In January 2013 a Supreme Court bench headed by Chief Justice Iftikhar Mohammad Chaudhry declared the Reko Diq agreement void and in conflict with the country’s laws. Earlier there had been a media campaign against the deal between the Balochistan government and a foreign corporationby international business rivals and domestic sensation mongers. It was claimed that “$260-billion gold mines” were going for a song behind closed doors. There was a need on the part of the apex court to seek the opinion of independent investment experts before passing the judgment, which was not done. Tethyan Copper Company Limited (TCC), the corporation involved, appealed to the World Bank Tribunal which found Pakistan to have violated the bilateral investment treaty and awarded $6 billion (approx.) plus interest against Pakistan. This came as bolt from the blue for PrimeMinister Imran Khan who was desperately trying to seek loans for the country. Mr Khan directed the formation of a commission to investigate the reasons as to how Pakistan ended up in this predicament; who were responsible for making the country suffer such a loss and what are the lessons learnt, so that mistakes made would not be repeated in the future. That was the last time one heard about the Commission. There is however still a need to probe the factors responsible for the debacle to avoid another shock of the type.
The government has managed to reach an agreement with Barrick Gold PLC of Canada, one of the two partners of TTC. The firm would reportedly not demand its part of the $6 billion fine, pay to the other partner its share of the fine, and start work if Barrick Gold’s conditions are accepted by the government. On the face of it this is a good development for the country.
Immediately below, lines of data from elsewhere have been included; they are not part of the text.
First-principles data

* HfSiC2 in P1, no. 1, B substitutional on C (site 6 of 8), site fraction 1/16: DFT (PBEsol) (remark: doubtful: the moment doesn't fit the electron count, so bands are partly filled on this k-mesh) net spin magnetisation per cell 0.874 μB, maximum local spin moment 0.162 μB
* α-LiAlO2 in R-3m, no. 166, neutral F in an interstitial position, biaxial ε∥ = -0.75% in (0001) ({111} in cubic indices), 28 atoms/cell: DFT (PBEsol) net spin magnetisation per cell 1 μB, maximum local spin moment 0.421 μB
* Cu2O in Pn-3m, no. 224, Hg substitutional on Cu, site fraction 1/16: DFT (PBEsol) (remark: doubtful) net spin magnetisation per cell 0.160 μB, maximum local spin moment 0.024 μB
* Mg2CdZnS4 in I-42m, Sb substituting for Zn, under +1.2% of biaxial strain in the (001) plane, 1 in 4: DFT-LDA (remark: doubtful: the moment doesn't fit the electron count, so bands are partly filled on this k-mesh) net spin magnetisation per cell 0.773 μB, maximum local spin moment 0.358 μB
* A-type Y2O3, N substitutional on O (6-fold site), 16.7% N-doped: DFT (PBE) net spin magnetisation per cell 1 μB, maximum local spin moment 0.516 μB
* Co4Pd3 in C2/m, Cu substituting for Pd (site 2 of 2), 16.7% Cu: rVV10 net spin magnetisation per cell 15.12 μB, maximum local spin moment 1.763 μB
* Al2O3 in R-3, no. 148, Ge substitutional on Al (site 1 of 3), 25% Ge-doped: DFT (PBE) (remark: doubtful: the moment doesn't fit the electron count, so bands are partly filled on this k-mesh) net spin magnetisation per cell 0.861 μB, maximum local spin moment 0.287 μB
* CrFeO3 in R-3, no. 148, Co substitutional on Fe, site fraction 1/8: r2SCAN+rVV10 net spin magnetisation per cell 15 μB, maximum local spin moment 3.766 μB
* Zn6S5Se in P3m1, no. 156, P substitutional on S (site 5 of 5), site fraction 1/20: DFT (PBEsol) (remark: doubtful: the moment doesn't fit the electron count, so bands are partly filled on this k-mesh) net spin magnetisation per cell 0.524 μB, maximum local spin moment 0.080 μB
* ZrSnS4 in P-3m1, no. 164, As substitutional on S (site 2 of 4), site fraction 1/24: optB88-vdW (remark: doubtful: the moment doesn't fit the electron count, so bands are partly filled on this k-mesh) net spin magnetisation per cell 0.782 μB, maximum local spin moment 0.289 μB
* orthorhombic Sb2Se3, Si substitutional on Sb (5-fold site), 6.25% Si-doped: rev-vdW-DF2 net spin magnetisation per cell 1 μB, maximum local spin moment 0.178 μB
* Li6SbBi in R-3m, neutral Li vacancy (next to 1 Bi, 10 Li and 3 Sb), under -0.5% of biaxial strain in the (0001) plane ({111} on the underlying cubic axes), 32-atom cell: PBE+D3 (remark: doubtful) net spin magnetisation per cell 0.000 μB, maximum local spin moment 0.000 μB
* Cd2SSe in P3m1, no. 156, P substitutional on Se, site fraction 1/9: HSE06 hybrid DFT (remark: doubtful) net spin magnetisation per cell 1 μB
* LaYAl2O6 in R32, no. 155, Pb substitutional on Al, site fraction 1/8: DFT (PBE) net spin magnetisation per cell 1 μB, maximum local spin moment 0.272 μB
* WMoS4, V substituting for Mo in a sheet, under +2% of biaxial strain in its plane, 16.7% V: vdW-DF2 (remark: doubtful: the k-mesh, or the interpolation on it, may be too coarse) net spin magnetisation per cell 0.938 μB, maximum local spin moment 0.412 μB
* CsAlMo2O8 in P-3m1, no. 164, neutral Mo vacancy, periodic cell with 36 atoms: r2SCAN meta-GGA net spin magnetisation per cell 6 μB, maximum local spin moment 1.538 μB
* BaWO4 in C2/c, no. 15, Cl substitutional on O, site fraction 1/16: rSCAN net spin magnetisation per cell 1 μB, maximum local spin moment 0.767 μB
* moganite (SiO2), N substitutional on O (site 2 of 3), 8.33% N-doped: DFT (PBEsol) net spin magnetisation per cell 1 μB, maximum local spin moment 0.539 μB
* InGaSe2 in P3m1, no. 156, Zn substitutional on Ga (site 1 of 2), site fraction 1/8: optB88-vdW (remark: doubtful) net spin magnetisation per cell 0.000 μB, maximum local spin moment 0.000 μB
* zincblende MgSe in F-43m, no. 216, In substitutional on Mg, site fraction 1/27: r2SCAN meta-GGA (remark: doubtful: the moment doesn't fit the electron count, so bands are partly filled on this k-mesh) net spin magnetisation per cell 0.748 μB, maximum local spin moment 0.201 μB
* InAl4P3As2 in R3m, no. 160, neutral Al vacancy (site 1 of 4), periodic cell with 40 atoms: AM05 (remark: doubtful: the moment doesn't fit the electron count, so bands are partly filled on this k-mesh) net spin magnetisation per cell 1.221 μB, maximum local spin moment 0.243 μB
* half-Heusler TiPtGe in F-43m, no. 216, Bi substitutional on Ge, site fraction 1/8: r2SCAN meta-GGA (remark: doubtful) net spin magnetisation per cell 0.478 μB, maximum local spin moment 0.068 μB
* AlTaO4 in C2/m, no. 12, N substitutional on O (site 1 of 4), site fraction 1/24: DFT-LDA net spin magnetisation per cell 1 μB, maximum local spin moment 0.675 μB
* Y2TaNbO8 in C2, no. 5, Ca substitutional on Y (site 1 of 2), site fraction 1/4: AM05 (remark: doubtful) net spin magnetisation per cell 0.399 μB, maximum local spin moment 0.041 μB
* ZnCd2Se2Te in P3m1, Bi substituting for Se (next to 4 Cd), 12.5% Bi: DFT (PBEsol) (remark: doubtful: the moment doesn't fit the electron count, so bands are partly filled on this k-mesh) net spin magnetisation per cell 0.556 μB, maximum local spin moment 0.111 μB
* Ge3Si3N8 in R3, no. 146, C substitutional on N (next to 3 Ge), site fraction 1/16: DFT (PBE) net spin magnetisation per cell 1 μB, maximum local spin moment 0.802 μB
* NaInSe2 in R-3m, no. 166, Ti substitutional on In, 25% Ti-doped: WC (remark: doubtful: the moment doesn't fit the electron count, so bands are partly filled on this k-mesh) net spin magnetisation per cell 0.719 μB, maximum local spin moment 0.486 μB
* CdSnF6 in R-3, no. 148, Sb substitutional on Sn, (0001)-oriented, in-plane biaxial strain of +3%, 1 of 4 sites doped: PBE+D3(BJ) net spin magnetisation per cell 1 μB, maximum local spin moment 0.610 μB
* LuSc2N3 in C2/m, no. 12, Ba substitutional on Lu, site fraction 1/5: SCAN (remark: doubtful: the moment doesn't fit the electron count, so bands are partly filled on this k-mesh) net spin magnetisation per cell 0.778 μB, maximum local spin moment 0.215 μB
* ScAl2N3 in P-3m1, no. 164, S substitutional on N (next to 1 Al and 4 Sc), site fraction 1/18: SCAN (remark: doubtful: the moment doesn't fit the electron count, so bands are partly filled on this k-mesh) net spin magnetisation per cell 0.750 μB, maximum local spin moment 0.100 μB
* SnSiGe2 in P3m1, no. 156, neutral Sn vacancy (site 3 of 3), periodic cell with 36 atoms: DFT (PBEsol) (remark: doubtful) net spin magnetisation per cell 0.377 μB, maximum local spin moment 0.021 μB
* wurtzite ZnS in P63mc, neutral H interstitial, under -0.5% of biaxial strain in the (0001) plane, 36-atom cell: DFT (PBE) (remark: doubtful: the moment doesn't fit the electron count, so bands are partly filled on this k-mesh) net spin magnetisation per cell 0.750 μB, maximum local spin moment 0.154 μB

DFT results

amorphous Si21Se79 was studied in r2SCAN+rVV10 (remark: a learned potential made the glass; this method failed its lab check; its conductivities tend to be low), where its κAF at 300 K equals 0.136 W/m-K and its thermal diffusivity D at T = 300 K equals 0.111 mm²/s.

amorphous 56.8HfO2-23.5Al2O3-19.8SiO2 (mol%) was studied in r2SCAN+rVV10 (remark: a learned potential made the glass; this method failed its lab check; its conductivities tend to be low), where its κAF at 300 K equals 0.829 W/m-K and its thermal diffusivity D at T = 300 K equals 0.342 mm²/s.

Within r2SCAN+rVV10, amorphous Ge16Se84 (remark: a learned potential made the glass; this method failed its lab check; its conductivities tend to be low) is found to have a κAF at 300 K of 0.130 W/m-K and a thermal diffusivity D at T = 300 K of 0.102 mm²/s.

Within r2SCAN+rVV10, amorphous Ge29Si13Te42Se16 (remark: a learned potential made the glass; this method failed its lab check; its conductivities tend to be low) is found to have a κAF at 300 K of 0.138 W/m-K and a thermal diffusivity D at T = 300 K of 0.112 mm²/s.

Within r2SCAN+rVV10, amorphous 70.1SiO2-19.5K2O-10.4Na2O (mol%) (remark: a learned potential made the glass; the cells have voids; this method failed its lab check; its conductivities tend to be low) is found to have a κAF at 300 K of 0.597 W/m-K and a thermal diffusivity D at T = 300 K of 0.327 mm²/s.

amorphous Si62N38 at 2.305 g/cm³ was studied in r2SCAN+rVV10 (remark: a learned potential made the glass; this method failed its lab check; its conductivities tend to be low), where its κAF at 300 K equals 0.817 W/m-K and its thermal diffusivity D at T = 300 K equals 0.491 mm²/s.

Within r2SCAN+rVV10, amorphous 78Al2O3·22La2O3 (remark: a learned potential made the glass; this method failed its lab check; its conductivities tend to be low) is found to have a κAF at 300 K of 1.02 W/m-K and a thermal diffusivity D at T = 300 K of 0.448 mm²/s.

Within r2SCAN+rVV10, amorphous 76La2O3·24Sc2O3 (remark: a learned potential made the glass; this method failed its lab check; its conductivities tend to be low) is found to have a κAF at 300 K of 0.784 W/m-K and a thermal diffusivity D at T = 300 K of 0.358 mm²/s.

Within r2SCAN+rVV10, amorphous As32Ge10S58 (remark: a learned potential made the glass; this method failed its lab check; its conductivities tend to be low) is found to have a κAF at 300 K of 0.188 W/m-K and a thermal diffusivity D at T = 300 K of 0.137 mm²/s.

amorphous Ge33As30Sb6Te31 was studied in r2SCAN+rVV10 (remark: a learned potential made the glass; this method failed its lab check; its conductivities tend to be low), where its κAF at 300 K equals 0.175 W/m-K and its thermal diffusivity D at T = 300 K equals 0.126 mm²/s.

amorphous As43Ge27Te30 was studied in r2SCAN+rVV10 (remark: a learned potential made the glass; this method failed its lab check; its conductivities tend to be low), where its κAF at 300 K equals 0.157 W/m-K and its thermal diffusivity D at T = 300 K equals 0.114 mm²/s.

Within r2SCAN+rVV10, amorphous In11Sn7Se52Te30 (remark: a learned potential made the glass; this method failed its lab check; its conductivities tend to be low) is found to have a κAF at 300 K of 0.151 W/m-K and a thermal diffusivity D at T = 300 K of 0.118 mm²/s.

amorphous 57Ta2O5-43Bi2O3 (mol%) was studied in r2SCAN+rVV10 (remark: a learned potential made the glass; this method failed its lab check; its conductivities tend to be low), where its κAF at 300 K equals 0.612 W/m-K and its thermal diffusivity D at T = 300 K equals 0.282 mm²/s.

amorphous Si0.4Al0.31Hf0.29O0.738N0.738 was studied in r2SCAN+rVV10 (remark: a learned potential made the glass; this method failed its lab check; its conductivities tend to be low), where its κAF at 300 K equals 0.848 W/m-K and its thermal diffusivity D at T = 300 K equals 0.382 mm²/s.

amorphous 49.3Y2O3-26.9ZrO2-13.4SiO2-10.4HfO2 (mol%) was studied in r2SCAN+rVV10 (remark: a learned potential made the glass; this method failed its lab check; its conductivities tend to be low), where its κAF at 300 K equals 0.865 W/m-K and its thermal diffusivity D at T = 300 K equals 0.371 mm²/s.

Within r2SCAN+rVV10, amorphous Si92H8 (density 2.391 g/cm³) (remark: a learned potential made the glass; this method failed its lab check; its conductivities tend to be low) is found to have a κAF at 300 K of 0.722 W/m-K and a thermal diffusivity D at T = 300 K of 0.410 mm²/s.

The devil however lies in details which the government continues to keep confidential, thus causing suspicions. Questions are being asked about what the Pakistan government has offered in return and why it wants the untold conditions kept secret. The Balochistan Provincial Assembly has been given a secret briefing while the media was studiously kept away.
The PM has assured that the Centre would bear all financial burden for Reko Diq’s development. Fine, but this requires taking Parliament on board. It is time that the proposed agreement is put before the National Assembly and Senate.